What do lizards have to do with Agnes Sparrow?

Boy, am I bad about blogging. I admit it. I get so wrapped up in novel-writing that I forget my blog for days or weeks. Or months. Not that the world waits with bated breath for my posts, but it's a good way to stay connected with people. If you stay connected, that is.

I just finished reading, or at least skimming, a ridiculous number of novels for the "comparable fiction" section of the book proposal that I'm putting together for my agent. It's work, not fun, to pick up one book after another, read a few pages, and decide this one is too chick-litty to be a good comparison, and that one is too high-falutin' literary, and the one with the cool cover art turns out to be boring, so why would I want to compare my illustrious writing (cough cough) to that? But I found enough good comparisons, I think.

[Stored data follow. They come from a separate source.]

Computed values

Task: estimate the r²SCAN+rVV10 result for CuMgCdInSe4 (I-4).
Answer: calculated least direct gap 0.71 eV

Q: What does r²SCAN+DMFT at 600 K with a fixed double counting, paramagnetic give for Ta12CrAl5C6 (P-62m) (double counting: fixed, bands: r2scan, kelvin: 600)?
A: The paramagnet's gap by DMFT is 0.0 eV, the mass enhancement by DMFT is 1.20, the electronic heat capacity coefficient γ by DMFT, per formula unit is 31.2 mJ/(mol K²), the paramagnet's largest lasting local moment along one axis by DMFT is 0.78 μB and the largest instantaneous local moment along one axis by DMFT is 2.17 μB.

Task: estimate the r2SCAN result for RuCu2O3 (P-1, no. 2).
Answer: volume 11.4 Å³ per atom

Task: estimate the r²SCAN (on a learned potential's structures, which DFT didn't relax again where its forces were small, with any size correction from that potential's own relaxations) result for Be3Ni2B (P63/mmc, no. 194) (ion: Ni, by: vacancy, directions: 1).
Answer: migration barrier for Ni by vacancies along the easiest path 0.75 eV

Calculated properties

HISS gives Sr3NbSn2O9 in P-3m1 a cell volume per atom of 13.1 A^3/atom.
LDA gives ordered SrSe1.5S1.5 in P1 (remark: doubtful: it includes the strain energy of another functional's geometry) a ΔH_mix relative to SrSe3 (Pc) and SrS3 (Pc) of 4.085 meV per atom.
r2SCAN gives BeO in F-43m a cell volume per atom of 6.9 A^3/atom. Experiment gives BeO (P63mc) a volume of 6.90 Å³/atom (diffraction).
optB88-vdW predicts that MgInAlSeS3 in P1 has an average electron effective mass of 0.27 m_0.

| Compound | Space group | System | Functional | Result | lab value |
|---|---|---|---|---|---|
| CsYMo2O8 | P-3m1, trigonal | - | r2SCAN | density 3.51 g/cm³; energy above competing phases 20 meV/atom; cohesive energy 5.86 eV/atom | - |
| Na3Ni5O10Br2 | P1, triclinic | - | r2SCAN+rVV10 | density 3.97 g/cm³; energy above competing phases 35 meV/atom; cohesive energy 4.18 eV/atom | - |
| La3LuS6 | P2_1/c, monoclinic | no spin | r2SCAN | volume 26.2 Å³/atom | - |
| Ca2OsVO6 | P2_1/c, monoclinic | - | r2SCAN+U | formation energy -2.54 eV/atom | - |
| TlCuZrTe3 | Cmcm, orthorhombic | - | HSEsol | volume 27.3 Å³/atom | - |
| TmScS2 | P-3m1, trigonal | - | PBE | density 5.97 g/cm³; states at Fermi level 0.62 per eV per atom | - |
| Li3Pd4Sn11 | Amm2, orthorhombic | - | r2SCAN | net magnetic moment 0.00 μB/atom | - |
| Fe2PdBr8 | C2/m | - | r2SCAN+U+rVV10 | net magnetic moment 0.00 μB/atom | - |
| BaAuF | P4/nmm, tetragonal | - | PBE | computed least direct gap 1.82 eV | - |
| HfZrN2 | P6_3/mmc, hexagonal | - | r2SCAN | density 10.40 g/cm³; energy above competing phases -54 meV/atom; cohesive energy 7.38 eV/atom; states at Fermi level 0.06 per eV per atom | - |
| V4O7 | P-1 | - | r2SCAN+U | largest atomic moment 1.43 μB; magnetisation 0.63 T; lead of parallel spins over the best other order 7 meV per magnetic atom | - |
| Rb2NiF4 | I4/mmm, tetragonal | - | r2SCAN+U | volume 16.4 Å³/atom | - |
| As2S3IBr2 | P1 | - | r2SCAN+D4 | computed band gap 0.42 eV | - |
| lutetium tantalate (LuTaO4) | P2_1, monoclinic | - | PBE | density 9.77 g/cm³; energy above competing phases 64 meV/atom; cohesive energy 7.28 eV/atom | LuTaO4 (phase not stated): density = 9.75 g/cm³ |
| (PBr3)(P4O9) | R3m, rhombohedral | - | r2SCAN+D4 | net magnetic moment 0.00 μB/atom | - |
| Mg2CrV2O6 | C2, monoclinic | - | r2SCAN+rVV10 | density 4.59 g/cm³; cohesive energy 5.79 eV/atom | - |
Simulation summary

At the r²SCAN level, rhombohedral Li$_4$CaMgSi$_2$ (space group R3m, No. 160) shows a N(E) within ~0.2 eV of E$_F$ of 0.095 states/eV per atom.
At the PBE+U level, cubic Eu$_6$Ag$_6$As$_{17}$ (space group I-43m, No. 217) shows a volume of 24.6 Å³/atom.
At the GGA-PBEsol level, Mg6As3Bi (space group R-3m) (+1.5% biaxial strain in the (0001) plane) shows a cell parameter a of 9.289 Å, a lattice constant c of 10.05 Å, a mass per unit volume of 3.843 g/cm³, a mean nearest-neighbour distance of 2.691 Å, a shortest Bi–X distance (X in the first shell) of 2.967 Å and a longest Bi–neighbour distance in the first coordination sphere of 2.967 Å.
According to GGA-PBEsol, WMoS3Se (space group P3m1) (+3% biaxial strain in the (0001) plane, other dimensions held) has a theoretical band-gap energy of 0.50 eV.
At the LAK level, rhombohedral CoAg$_2$Al$_2$ (space group R-3m, No. 166) (no spin) (remark: doubtful: it includes the strain energy of another functional's geometry) shows a relative energy (reference: run with ferromagnetic initial moments) of 224.8 meV per Co atom.
According to revTPSS, gamma-Ge3N4 (space group Fd-3m) has a theoretical band-gap energy of 1.91 eV.
Experiment gives LaAs (Fm-3m) at ambient pressure a volume of 28.72 Å³/atom (diffraction). At the PET-OMat-S (machine-learned potential) level, rock-salt LaAs (space group Fm-3m) (at 3 GPa) shows a volume of 28.5 Å³/atom.
At the GGA-PBE level, monoclinic Ru$_2$GeSi (space group P2$_1$, No. 4) (+1.5% uniaxial strain along [010], other dimensions held) (remark: without LO-TO splitting) shows a highest optical phonon frequency at Γ of 405 1/cm.
According to PET-MAD-S 1.6 (machine-learned potential), cubic CoAl (cobalt monoaluminide) (space group P2$_1$3, No. 198) has a volume of 11.8 Å³/atom.
At the DFT-LDA level, monoclinic InCu$_3$O$_2$ (space group P2, No. 3) (+2.4% biaxial strain in the (001) plane) shows a volume of 14.6 Å³/atom.
According to vdW-DF2, TaWMo2S8 (space group P3m1) has a theoretical band-gap energy of 0.00 eV.
At the GGA-PBE level, Co2ZnO3 (space group C2/m) (spins ferromagnetic) shows a volume of 9.8 Å³/atom.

Now I'll let that part of the proposal cool while I tweak the rest of it.

I just finished reading The Prayers of Agnes Sparrow by Joyce Magnin, not as part of the book-comparison deal but just for fun. And it was fun. Joyce lured me in with an interesting fat woman who serves her town by praying because there's nothing else she can do, and then unexpected things happened, drawing me into deep theological waters in a most entertaining way. Without preachiness. It would be a great pick for a book group to argue about. Er, I mean, discuss.

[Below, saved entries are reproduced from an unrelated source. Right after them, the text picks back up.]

DFT results

formula & system & method & remark & result \\
\hline
H/Si(001)-(2×1) (fully covered apart from the reacting sites) & band of the Si-H stretch of SiH bonded to Cl and two Si (one mode per cell) at the reacting site before the step Cl* + H* → HCl(g) (with both atoms from the first of two neighbouring top atoms that aren't dimerised (SiH-Cl and SiH-H); each site atom also has an outer H), in-plane cell area of 2.4 nm² & PBEsol & not checked against measurements & IIR per cell (E ⊥ surface) 0.1 km/mol \\
α-cristobalite SiO2(101) with 4.9 NH2 per nm² & band of the C-C stretch of CH3 bonded to C (mixed with the N-C stretch of CH3 bonded to N; 2 modes per cell) at the reacting site after the step N-H* + Hf(NEtMe)4 → N-Hf(NEtMe)3* + HNEtMe, 1.6 nm² cell & rev-vdW-DF2 & not checked against measurements; one of several forms of this termination; the product may have lower forms & IIR per cell (E ⊥ surface) 25 km/mol \\
(0001) face of beta-Si₃N₄ carrying 6.0 NH₂ sites and 6.0 NH sites per nm² & band of the rock of NH2 bonded to Si (one mode per cell) at the reacting site before the step N-HfCl3* + NH3 → N-HfCl2(NH2)* + HCl (earlier: HfCl4 binds at N-H and loses Cl as HCl), in-plane cell area of 1.5 nm² & rev-vdW-DF2 & not checked against measurements; less sure, as it couples to atoms that were held & IIR per cell (E ⊥ surface) 27 km/mol \\
hydroxyl-covered (0001) face of alpha-Al₂O₃ with 15.3 bridged OH groups/nm² & band of the O-H stretch of hydrogen-bonded OH bonded to two Al (one mode per cell) at the reacting site before the step O-H* + MoF6 → O-MoF5* + HF, in-plane cell area of 1.4 nm² & PBEsol & not checked against measurements; rough, from few k-points & in-plane IR intensity per cell (x + y) 700 km/mol \\
AlN(101̄0) with 1 ML NH₂ atop surface Al and 1 ML H atop surface N (one per site) & band of the wag of CH2 bonded to C and N (2 modes per cell) at the reacting site after the step N-H* + Hf(NEtMe)4 → N-Hf(NEtMe)3* + HNEtMe, in-plane cell area of 0.9 nm² & PBEsol & not checked against measurements; the product may have lower forms & IIR per cell (E ⊥ surface) 0.2 km/mol \\
Ge(110) with adsorbed H covering the rest of the surface & band of the bend of SH bonded to Ge (one mode per cell) at the reacting site after the step H2S(g) → SH* + H* (at two bonded surface atoms (bare Ge and bare Ge)), in-plane cell area of 1.4 nm² & r²SCAN+rVV10 & not checked against measurements; this method's intensities are noisy on Si and Ge, and weak ones by twofold or more; the product may have lower forms & IIR per cell (E ⊥ surface) 0.1 km/mol \\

DFT results

With PBEsol, we obtain for LiCuSc2S4 [I-42m] (cell parameters taken from LiCuSc2Se4) (remark: without LO-TO splitting) an ω_max(Γ) of 300 cm^-1. Calculations on MoSiGe [P3212] ((0001) biaxial strain, ε∥ = +1.5%, ε⊥ = 0) with PET-MAD-S 1.6 (machine-learned potential) (remark: without LO-TO splitting) yield an ω_max(Γ) of 341 cm^-1.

First-principles data

When the gas-phase dissociative ionization e⁻ + WCl5(C2H4) → WCl4(C2H4)⁺ + Cl + 2 e⁻ is calculated with ωB97M-V//ωB97X-D3(BJ) (remark: not checked against measurements), the thermochemical onset at 0 K is 10.54 eV.
When the gas-phase dissociative ionization e⁻ + Mo(MeCp)(CO)(NO) → Mo(CO)(NO) + MeCp⁺ + 2 e⁻ is calculated with ωB97M-V//ωB97X-D3(BJ) (remark: not checked against measurements; the double hybrid and the other functionals disagree; a ground state's spin is unsure), the thermochemical onset at 0 K is 12.56 eV.
We ran ωB97M-V//ωB97X-D3(BJ) on the gas-phase ion-pair formation e⁻ + PMe2 → PMe⁺ + CH3⁻ + e⁻ (remark: not checked against measurements) and found that its thermochemical onset at 0 K is 11.57 eV.
We ran PBE0-D3(BJ)//ωB97X-D3(BJ) on the fragmentation of an isolated Ta(NH2)4 molecule into Ta(NH2)3⁻ and NH2 upon electron attachment (remark: not checked against measurements) and found that its thermochemical onset at 0 K is 3.96 eV.
We ran B2GP-PLYP-D3(BJ)//ωB97X-D3(BJ) on the electron-attachment-induced fragmentation of vapor-phase C2H3 into CH2C⁻ and neutral H (parent molecule: vinyl radical) (remark: not checked against measurements) and found that its thermochemical onset at 0 K is 2.86 eV.
We ran B2GP-PLYP-D3(BJ)//ωB97X-D3(BJ) on the gas-phase dissociative electron attachment e⁻ + RuCpEt → RuEt⁻ + Cp (remark: not checked against measurements) and found that its thermochemical onset at 0 K is 3.98 eV.
When the gas-phase ion-pair dissociation e⁻ + SiFCl2Br → SiFClBr⁺ + Cl⁻ + e⁻ is calculated with PBE0-D3(BJ)//ωB97X-D3(BJ) (remark: not checked against measurements), the thermochemical onset at 0 K is 9.23 eV.
When the gas-phase dissociative ionization e⁻ + BCl3(NHMe2) → BCl2(NHMe2)⁺ + Cl + 2 e⁻ is calculated with PBE0-D3(BJ)//ωB97X-D3(BJ) (remark: not checked against measurements), the thermochemical onset at 0 K is 10.17 eV.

Unrelated: We're experiencing a lizard invasion. They're the cute little anole lizards, bright green with a peachy dewlap that they puff up for intimidation or courtship purposes. Somehow, they're sneaking into the sunroom, and yesterday I found one waiting expectantly at the back door in the garage. I think he would have knocked on the door if he could have. I shooed him away, for his own good. Our indoor cats would have seen him as a delightful taste of the great outdoors.

Okay, that's not totally unrelated to Agnes Sparrow, because one of the characters in the story has a cat that's always murdering smaller creatures, and that's related to the behavior of some of the human characters and those big theological questions about sin and free will. See, it's all related. Lizards, cats, fiction, theology.